SMITHFIELD, VA. — Difficult operating environments in its Hog Production and Fresh Pork business units led Smithfield Foods, Inc., to incur a loss of $107.7 million during the first quarter ended Aug. 2. The company recorded a loss of $13.2 million for the same period of the previous year.
Sales for the quarter were $2,715 million compared with sales of $3,141 million for the first quarter of fiscal 2009.
"This first-quarter loss reflects the continuing adverse business environment in the Hog Production segment of the company’s operations," said C. Larry Pope, president and chief executive officer. "While raising costs have continued to decline and the pork processing segment continues to deliver strong profits, they were not sufficient to offset the negative impact of low hog prices on the Hog Production business. The sharply lower hog prices reflect the impact of the A(H1N1) outbreak at the end of the prior quarter and softer export demand."
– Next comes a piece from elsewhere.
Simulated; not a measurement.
{"step": "Mo(C6H6)* + O* → Mo(cyclo[CCHCHCHCHCH])* + OH*", "abbreviations": {"C6H6": "benzene, C6H6"}, "face": "Mo(321)", "about": "Part of a network of reactions for the thermal atomic layer deposition of Mo on itself. The slab was cut from the crystal at rev-vdW-DF2's lattice (a = 3.149 Å), and is 8.2 Å thick, with its lowest 45% of atoms held. It has narrow (110) terraces, between close-packed steps. In rev-vdW-DF2's tests of this slab with Cl, CO and an adatom, a finer k-mesh than the energies' moved an energy of adsorption by up to 0.02 eV (0.9%), a wider cell (where the site was the same) by 0.010 eV (0.5%), and more held layers by 0.007 eV (0.4%), where the percentages are of those energies' mean size.", "method": "Plane-wave PAW DFT in our DFT code. rev-vdW-DF2 made the structures and vibrations, from starts that learned potentials proposed, and r²SCAN+rVV10, optB88-vdW and RPBE are single points on those structures. optB88-vdW is close kin to rev-vdW-DF2, so their agreement shows little, and RPBE has no dispersion, so it binds large fragments too weakly. A star marks what is adsorbed. Each fragment is alone in its cell on a clean face, where a film that grows is crowded and rough. Energies are electronic, with no zero-point energy unless they say so. The slab is Mo66, with its lowest 30 atoms held, in a cell of 1.11 nm² by 25 Å, with a dipole correction. Its k-mesh is 2×2 shifted for structures and 3×3 for energies, which are extrapolated from a Gaussian smearing of 0.2 eV. Each energy had a search for lower electronic states. rev-vdW-DF2's also tested for a magnet, and the other methods have spin only where it found one. Reactants and products are each at their lowest found, and apart, from runs that aren't among those timed here. Atoms count as bonded within 1.22 times the sum of their covalent radii plus 0.1 Å, and hollows of different stacking aren't told apart.", "search": "The learned potential PET-MAD began 18 scans and 40 guesses with the bonds half made, and refined the lowest, which it also tried at 24 other places. Another learned potential climbed from 32 copies of the lowest tops. DFT tried 1 of the lowest paths, and a lower one may exist. Moves between sites and conformers are taken to be faster than the step. One calculator jumped between all these structures, which is the likely cause of any warning on its trajectory's energy.", "known_errors": ["Against 15 barriers of small molecules on Ru, Rh, Ir and NiAl, derived from measurements (three are those of functionals that match molecular beams, one of them RPBE), the mean absolute error was 0.41 eV (46% of the mean size) in rev-vdW-DF2, 0.50 (55%) in r²SCAN+rVV10, 0.35 (39%) in optB88-vdW and 0.16 (18%) in RPBE. On average rev-vdW-DF2 put the 7 from the gas 0.56 eV (77%) too low, the 5 splittings on the surface 0.29 eV (31%) too low and the 3 recombinations 0.28 eV (22%) too high. In rev-vdW-DF2, 29 differences between them of over 0.2 eV (0.87 on average) were 58% off, and 86% had the right sign. So rev-vdW-DF2 missed our pass mark (0.2 eV and 25%, with differences under 50% off and 85% right in sign). RPBE met it. Trends between faces are barely tested. No measured case had a halogen, a precursor or a large ligand, or was on Mo or a silicide.", "In all 26 whole reactions that were checked against tabulated enthalpies (of metal halides, carbonyls and RuO₄), all four methods put the way from the gaseous precursor to the film too far uphill, by a mean 1.6 to 1.9 eV a molecule (47% to 57% of the mean size). Their spread doesn't show this error, and how it's shared among the steps is unknown.", "A random 162 steps were searched again on PET-MAD alone, about three times as hard and from another seed. In rev-vdW-DF2 its top was over 0.1 eV lower (about 14% of a typical barrier) in 24, and that much higher in 11. Only 10 of the lower ones were converged saddles that lead to the products, and those were at most 0.5 eV lower.", "As a test of the program alone, VASP made r²SCAN+rVV10 single points on the same structures for 83 steps of smaller fragments without spin. Its barriers differed from our DFT code's by a mean 0.003 eV (0.5% of their mean size), and by at most 0.01."], "outcome": "The top is a saddle that was converged on DFT's forces, with a negative curvature along its mode. DFT relaxations from its two sides gave the structures before and after it.", "top_above_the_reactants_eV": {"rev-vdW-DF2": 1.52, "r²SCAN+rVV10": 1.67, "optB88-vdW": 1.43, "RPBE": 1.16, "range": "0.51 eV, 35% of their mean size (0.24 eV without RPBE)"}, "reaction_energy_eV": {"rev-vdW-DF2": 0.41, "r²SCAN+rVV10": 0.4, "optB88-vdW": 0.4, "RPBE": 0.29, "range": "0.12 eV, 32% of their mean size (0.01 eV without RPBE)", "signs": "agree"}, "rates": {"about": "By transition-state theory, at kT/h over the highest in free energy of the top and the two sides, with no tunnelling, diffusion or count of equivalent paths. Where two fragments meet, a constant is per site, and is to be multiplied by both coverages. The adsorbate's atoms vibrate harmonically on a rigid slab, with imaginary modes and those under 50 cm⁻¹ raised to that, which understates the entropy of what is loosely bound.", "°C": [200, 300, 400], "forward": {"rev-vdW-DF2_zero_point_change_to_the_top_eV": -0.03, "rev-vdW-DF2_prefactor_over_the_top_at_300_°C_per_s": "1.6e+13", "log10_rate_constant_per_s": {"rev-vdW-DF2": [-2.7, 0.1, 2.0], "r²SCAN+rVV10": [-4.4, -1.3, 0.9], "optB88-vdW": [-1.8, 0.8, 2.7], "RPBE": [1.1, 3.2, 4.7], "range": [5.5, 4.5, 3.8], "range_without_RPBE": [2.6, 2.1, 1.8]}}, "backward": {"rev-vdW-DF2_zero_point_change_to_the_top_eV": -0.03, "rev-vdW-DF2_prefactor_over_the_top_at_300_°C_per_s": "6.8e+12", "log10_rate_constant_per_s": {"rev-vdW-DF2": [1.4, 3.4, 4.7], "r²SCAN+rVV10": [-0.4, 1.9, 3.5], "optB88-vdW": [2.2, 4.0, 5.3], "RPBE": [3.9, 5.4, 6.5], "range": [4.3, 3.5, 3.0], "range_without_RPBE": [2.6, 2.1, 1.8]}}}, "in_rev-vdW-DF2": {"apart": {"Mo(C6H6)*": "Mo to 6 Mo; C to 1 Mo (×2); C to 2 Mo (×4)", "O*": "O to 3 Mo", "Mo(cyclo[CCHCHCHCHCH])*": "Mo to 6 Mo; C to 1 Mo (×3); C to 2 Mo (×3)", "OH*": "O to 2 Mo"}, "along_the_path": {"before": {"eV_against_the_top_on_the_structures_mesh": -1.25, "parting_C2–H3_Å": 1.09, "forming_H3–O14_Å": 2.56, "bonded": "Mo to 6 Mo; O to 2 Mo"}, "top": {"eV_against_the_top_on_the_structures_mesh": 0.0, "parting_C2–H3_Å": 1.5, "forming_H3–O14_Å": 1.16, "bonded": "Mo to 6 Mo; C to 1 Mo; O to 2 Mo"}, "after": {"eV_against_the_top_on_the_structures_mesh": -0.19, "parting_C2–H3_Å": 2.4, "forming_H3–O14_Å": 0.98, "bonded": "Mo to 6 Mo; C to 1 Mo; O to 2 Mo"}}, "at_the_top": {"bonds_to_the_slab_Å": {"Mo1–Mo(s)": [2.52, 2.71, 2.73, 2.98, 3.06, 3.07], "C2–Mo(s)": [2.44], "O14–Mo(s)": [2.05, 2.06]}, "own_bonds_Å": {"Mo1–C2": 2.25, "Mo1–C4": 2.33, "C2–C4": 1.44, "Mo1–C6": 2.37, "C4–C6": 1.42, "Mo1–C8": 2.37, "C6–C8": 1.42, "Mo1–C10": 2.36, "C8–C10": 1.42, "Mo1–C12": 2.29, "C2–C12": 1.45, "C10–C12": 1.42, "H3–O14": 1.16}, "bader_charge_e": -1.03, "bader_charges_e": {"Mo1": 0.42, "C2": -0.42, "C4": -0.11, "C6": -0.13, "C8": -0.11, "C10": -0.11, "C12": -0.15, "O14": -1.12}, "work_function_eV": {"clean": 4.45, "with_it": 4.14}, "d_band_centre_of_the_bonded_atoms_when_clean_eV": -0.18, "largest_move_of_a_slab_atom_Å": 0.16, "wavenumbers_cm-1": "1050i 60 95 105 117 146 176 287 300 320 326 371 411 470 552 595 604 645 757 819 844 874 904 945 977 984 1007 1118 1120 1150 1221 1279 1318 1367 1392 1442 1447 2997 3048 3070 3092 3107", "structure_Å": "Mo1 0.00 0.00 0.84; C2 1.90 0.70 1.83; H3 3.20 1.44 1.74; C4 1.79 -0.69 2.16; H5 2.60 -1.38 1.89; C6 0.62 -1.23 2.77; H7 0.55 -2.31 2.95; C8 -0.45 -0.37 3.14; H9 -1.35 -0.79 3.59; C10 -0.33 1.03 2.95; H11 -1.15 1.69 3.23; C12 0.83 1.55 2.31; H13 0.90 2.64 2.15; O14 4.10 2.14 1.57; Mo(s) 1.22 -1.64 -1.43; Mo(s) -0.81 0.23 -1.53; Mo(s) 0.20 2.63 -0.71; Mo(s) 2.18 0.74 -0.59; Mo(s) -0.79 -2.48 0.03; Mo(s) -2.80 -0.59 0.02; Mo(s) 3.22 3.24 0.06; Mo(s) 5.19 1.24 0.08"}}, "doubts": [], "run_times": ["a search for a fragment's poses with the learned potential PET-MAD (79 atoms): 620 s on 16 vCPUs (AMD EPYC).", "a search for a step's saddles with the learned potential PET-MAD (80 atoms): 992 s on 16 vCPUs (AMD EPYC).", "rev-vdW-DF2 search for a saddle and its ends in our DFT code, with the learned potential PET-MAD choosing the steps (80 atoms): 569 s on 16 vCPUs (AMD EPYC).", "rev-vdW-DF2 relaxation of a slab in our DFT code (66 atoms): 29 s on 16 vCPUs (AMD EPYC).", "rev-vdW-DF2 single point on a slab in our DFT code, with a search for lower electronic states, 3 runs (66 to 80 atoms): 16 to 454 s each on 16 vCPUs (AMD EPYC).", "r²SCAN+rVV10 single point on a slab in our DFT code, with a search for lower electronic states, 2 runs (66 to 80 atoms): 117 to 257 s each on 16 vCPUs (AMD EPYC, Intel Xeon).", "optB88-vdW single point on a slab in our DFT code, with a search for lower electronic states, 2 runs (66 to 80 atoms): 36 to 152 s each on 16 vCPUs (AMD EPYC, Intel Xeon).", "RPBE single point on a slab in our DFT code, with a search for lower electronic states, 2 runs (66 to 80 atoms): 34 to 48 s each on 16 vCPUs (AMD EPYC).", "searches for saddles and their ends with a learned potential, and not DFT (80 atoms): 21 s on one shared H100.", "rev-vdW-DF2 force constants of an adsorbate by finite differences in our DFT code, 3 runs (80 atoms): 436 to 711 s each on 16 vCPUs (AMD EPYC)."]}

The Hog Production business incurred a loss of $162 million during the first quarter. Live hog market prices in the United States decreased 24% to $42 per cwt compared with $55 per cwt in the same quarter last year, due to an oversupply of live hogs in the United States. Domestic raising costs decreased from the prior year and the fourth quarter of fiscal 2009. Domestic raising costs decreased to $59 per cwt from $61 per cwt in the prior year and $63 per cwt in the fourth quarter of fiscal 2009. The quarter's loss included a non-cash impairment charge of $34 million related to the write-down of farm assets of non-core hog operations in which the company is ceasing production or offering the farms for sale.
Weakness in volumes, average unit selling prices and margins throughout much of the first quarter led to a $6.8 million loss in the company’s Fresh Pork business. First-quarter results were the direct result of lower exports and a modest drop in domestic food service demand as a result of the recession, according to the company. The company said the business unit returned to profitability late in the quarter and continues to be solidly profitable in the early weeks of the second quarter.
Smithfield’s Packaged Meats business recorded strong profits in the first quarter with an operating profit of $107.8 million, according to the company. Pricing initiatives and rationalization of unprofitable business pushed margins higher despite a 9% reduction in sales volume and $6 million in charges related to the company’s restructuring effort. Operating results were nearly $74 million higher than the prior year results. Results benefited from permanent improvements in operating efficiencies and plant utilization, as well as reduced raw material costs.
"The hog production industry will very likely continue to incur losses until an industry-wide liquidation occurs," Mr. Pope said. "With current live hog market prices substantially below raisings costs for the foreseeable future, we believe the industry has finally reached an inflection point where liquidation must occur. In response to these industry dynamics, we have altered our hog production strategy by modestly reducing our exposure to commodity hog and grain markets through sow reductions and farm closings.
"On the other hand, our Packaged Meats business continues to achieve record profits. This has been our focus for several years. Once the Pork Group restructuring plan is complete, we expect incremental improvement in packaged meats profits of approximately $80 million annually by fiscal 2011."